Which brings us to the law. Much Street art is authorized, permitted, indeed encouraged. But when it isn’t, it isn’t. Kenny Scharf was busted for tagging just a year ago. Michael Bloomberg, former Mayor of New York, pushed the NYPD—unsuccessfully—to nail Banksy. And last week Shepard Fairey had to turn himself in for illegal tagging to the Detroit police. So why do they do it? Simple. A nod to tradition. Making an illegal tag, like taking a risk, is a way of keeping the form honest.
What does Fumero see happening with Street art?
Fumero
I think it’s at the beginning of taking over. Just like all that Expressionism in the early 1980s—the colorful designs and all that. That was the big thing. Like Pop art was in the 60s. Now Street art, that’s the big art.
AHG
That’ll be a tough sell. A number of fine artists do hugely well and a great many make a living. But not many Street artists.
Fumero
Right. Very few. But it’s only going to be more, every year. Because for years people have been growing up with graffiti, growing up with Street art. On MTV, when you want a commercial hit, what do you do?
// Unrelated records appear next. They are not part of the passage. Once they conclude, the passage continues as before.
First-principles data

* TiTaIr2 (No. 123): r2SCAN meta-GGA V/N 15 Å^3/atom
* tricalcium tungstate (Ca3WO6) (No. 146): r2SCAN meta-GGA ΔHf -3.0 eV/atom; vs measured: Ca3WO6 (P21/c): formation enthalpy = -2933 kJ/mol (298 K)
* tin tetrafluoride (SnF4) (No. 139): r2SCAN+rVV10 volumetric mass density 5.11 g/cm³, signed distance to the hull of all other phases (positive above) -539 meV/atom, crystal binding energy relative to isolated atoms 4.08 eV/atom; vs measured: density = 4.78 g/cm³ (tetragonal, 298 K), cohesive energy = 3.69 eV per atom (heats of formation)
* TlTaO3 (P4mm): r2SCAN+rVV10 bulk modulus 142 GPa
* Ta10NbPd (Cmmm): r2SCAN meta-GGA ΔHf -0.1 eV/atom
* CoCr2O6 (No. 136), neutral vacancy on the O sublattice: r2SCAN meta-GGA net magnetic moment of the vacancy supercell relative to the pristine supercell 0.00 Bohr magnetons
* SnTe5 (No. 10), (010) slab: r2SCAN+rVV10 work function Φ 4.6 eV
* RaAg2GeS4 (I222): r2SCAN meta-GGA ΔHf -0.9 eV/atom
* half-Heusler HfRhAs, (110) slab: r2SCAN meta-GGA work function Φ 3.9 eV
* Ba2ZrNbO6 (No. 166): r2SCAN meta-GGA net magnetization 0.0 Bohr magnetons per atom
* Cs10Ag5MnTa4Te20 (No. 15): r2SCAN+rVV10 ΔHf -0.8 eV/atom
* RuSiAsP (No. 26), (001) slab: DFT (PBEsol) surface energy σ 1.4 J m-2
* 3R-niobium disulphide (No. 160), scheme: MBD-FI, parts: layers: HSE06+MBD-FI exfoliation energy at the HSE06+MBD-FI level 23.4 meV Å⁻²
* BiNbO5 (No. 14): r2SCAN meta-GGA net magnetization 0.0 Bohr magnetons per atom
* ScHfRe3Al (No. 186), (0001) slab: DFT (PBEsol) surface energy σ 2.4 J m-2
* RbSr3Cu11AuO16 (No. 44): r2SCANh V/N 14 Å^3/atom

formula	space group	method	volume per atom [Å³/atom]
PdCo₂Fe	C2/m	PBEsol	12.0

Compound; Symmetry; Theory; Remark; Crystallographic density D_x [g/cm3]; experiment
PdS2O7; P2_1/c; r2SCAN meta-GGA; -; 3.53; -
NiPd2F9; P321; r²SCAN+U; -; 4.75; -
β-Hf; -; r2SCAN meta-GGA; elastically unstable; 13.4; density = 12.61 g/cm³ (bcc, 2273 K)
Pd5Sc6Si; Cmmm; r2SCAN meta-GGA; -; 6.42; -
IrRh3La8; Cm; r2SCAN meta-GGA; elastically unstable; 7.02; -
NiTeSe; Cm; r²SCAN+rVV10; elastically unstable; 6.98; NiTeSe (kitkaite, P-3m1): density = 7.19 g/cm³ (from lattice constants, X-ray)
Ba4OS3; Pmm2; r²SCAN+rVV10; -; 4.55; -
C13H15Cl2NO2; P-1; r²SCAN+rVV10; -; 1.46; -
VMo2Te4Se2; P3m1; r²SCAN+rVV10; -; 6.81; -
C6H6O6U; Pnnm; r²SCAN+rVV10; -; 3.23; -
MoTiBa3O8; R3m; r2SCAN meta-GGA; -; 5.20; -
NiSrF5; C2/c; r²SCAN+U; -; 3.77; -
Al2Co3V; P4/mmm; r2SCAN meta-GGA; -; 6.65; -
tetragonal YbC2; -; r2SCAN meta-GGA; -; 7.81; density = 8.1 g/cm³
AgMnF5; C2/c; r²SCAN+U; -; 4.38; -
Zn3GeF8; Cm; r2SCAN meta-GGA; elastically unstable; 3.82; -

YAu3Ga2(100) (space group C2/m, no. 12), 22.9 Å thick film by HSE06 → mean density of states in a window of roughly ±0.2 eV centred on E_F 0.292 states/eV per atom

CdAs2 (space group I4122) was studied in DFT-HSE06, where its volume per atom equals 25 Å3/atom.
W$_{3}$IrPt$_{2}$ (space group P4/mmm) was studied in PET-OMat-S (machine-learned potential), where its elastic stiffness c44 equals 185.8 GPa, its Hill-averaged Poisson ratio equals 0.278, its v$_{L}$ (polycrystal) equals 4.935 km/s, its polycrystalline transverse sound velocity equals 2.737 km/s and its Debye characteristic temperature from elastic data equals 364.4 K.
Within DFT (LDA), ZrIr2 (space group Cmmm) is found to have an electronic DOS in a window of about ±0.2 eV centered on the Fermi energy of 0.594 states/eV per atom.
Within vdW-DF-cx, SnTiS$_{2}$Se$_{2}$ (space group P3m1) (remark: doubtful: it includes the strain energy of another functional's geometry) is found to have an E$_{f}$ of -0.9 eV per atom.
MoTa$_{2}$W$_{3}$ (space group P$\bar{3}$m1) was studied in DFT-PBEsol, where its volume per atom equals 16 Å3/atom.
Within PET-OMat-S (machine-learned potential), LaPrSc2Pt4Zn2 (space group C222, #21) is found to have a polycrystalline transverse sound velocity of 1.440 km/s and a Debye characteristic temperature from elastic data of 175.8 K.
Mg3ZnO4 (space group Pm-3m) (+2% biaxial strain in the (001) plane) was studied in DFT-PBEsol, where its minimum optical phonon frequency ω$_{min}$ at the Γ point (imaginary modes negative) equals 164.8 cm^-1, its isotropic average of the lattice thermal conductivity tensor at 300 K equals 15.65 W/(m K), its 300 K lattice thermal conductivity (LTC) transverse to the c axis equals 14.49 W/(m K), its lattice thermal conductivity κ$_{L}$ along c at 300 K equals 17.98 W/(m K) and its average κ$_{L}$ at 300 K (isotopically pure) equals 16.07 W/(m K).
Cs$_{2}$SrZn$_{2}$SeS$_{3}$ (space group Cm) was studied in GW (G0W0@r²SCAN), where its theoretical band gap E$_{g}$ equals 3.9 eV.
Cu$_{2}$GaIn$_{3}$ (space group P$\bar{4}$m2) was studied in r²SCAN+rVV10, where its volume per atom equals 19 Å3/atom.
InAl3P3Sb (space group P3m1) was studied in rVV10, where its E$_{f}$ equals -0.4 eV per atom.
PbSi$_{4}$O$_{9}$ (space group C2) was studied in DFT-PBEsol, where its Debye characteristic temperature from elastic data equals 569.6 K.
Al$_{2}$SiTe (space group I$\bar{4}$2d) ([001], [100] shear strain component = +2.25%) was studied in PET-OMat-S (machine-learned potential), where its energy relative to the unstrained structure equals 1.418 meV per atom and its shear stress equals 0.774 GPa.
Within SevenNet-l3i5 (machine-learned potential), Sr$_{2}$Sb$_{5}$As (space group Cm) is found to have a bulk modulus K of 31 GPa.
Sc4GeO8 (space group C2/m) was studied in DD-r²SCANH, where its theoretical E$_{g}$ (direct) equals 6.492 eV.
Within PET-OMat-S (machine-learned potential), ZnNi$_{2}$Ga (space group P4/mmm) (remark: without LO-TO splitting) is found to have an ω$_{max}$(Γ) of 254 cm^-1.
AlB2N3 (space group P3m1) (-1% biaxial strain in the (11-20) plane) was studied in PET-OMAD-S (machine-learned potential), where its volume per atom equals 7 Å3/atom.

You stick in some graffiti lettering real quick to get people’s attention. So it’s become mainstream that way. The corporations are taking from the street, using it, so they can be hip. So this genre of art, it’s always fresh, it’s always new. Because Street art is fine art, Graffiti, love it as I do, it has its limits. But Street art is multi-dimensional, it can absorb everything.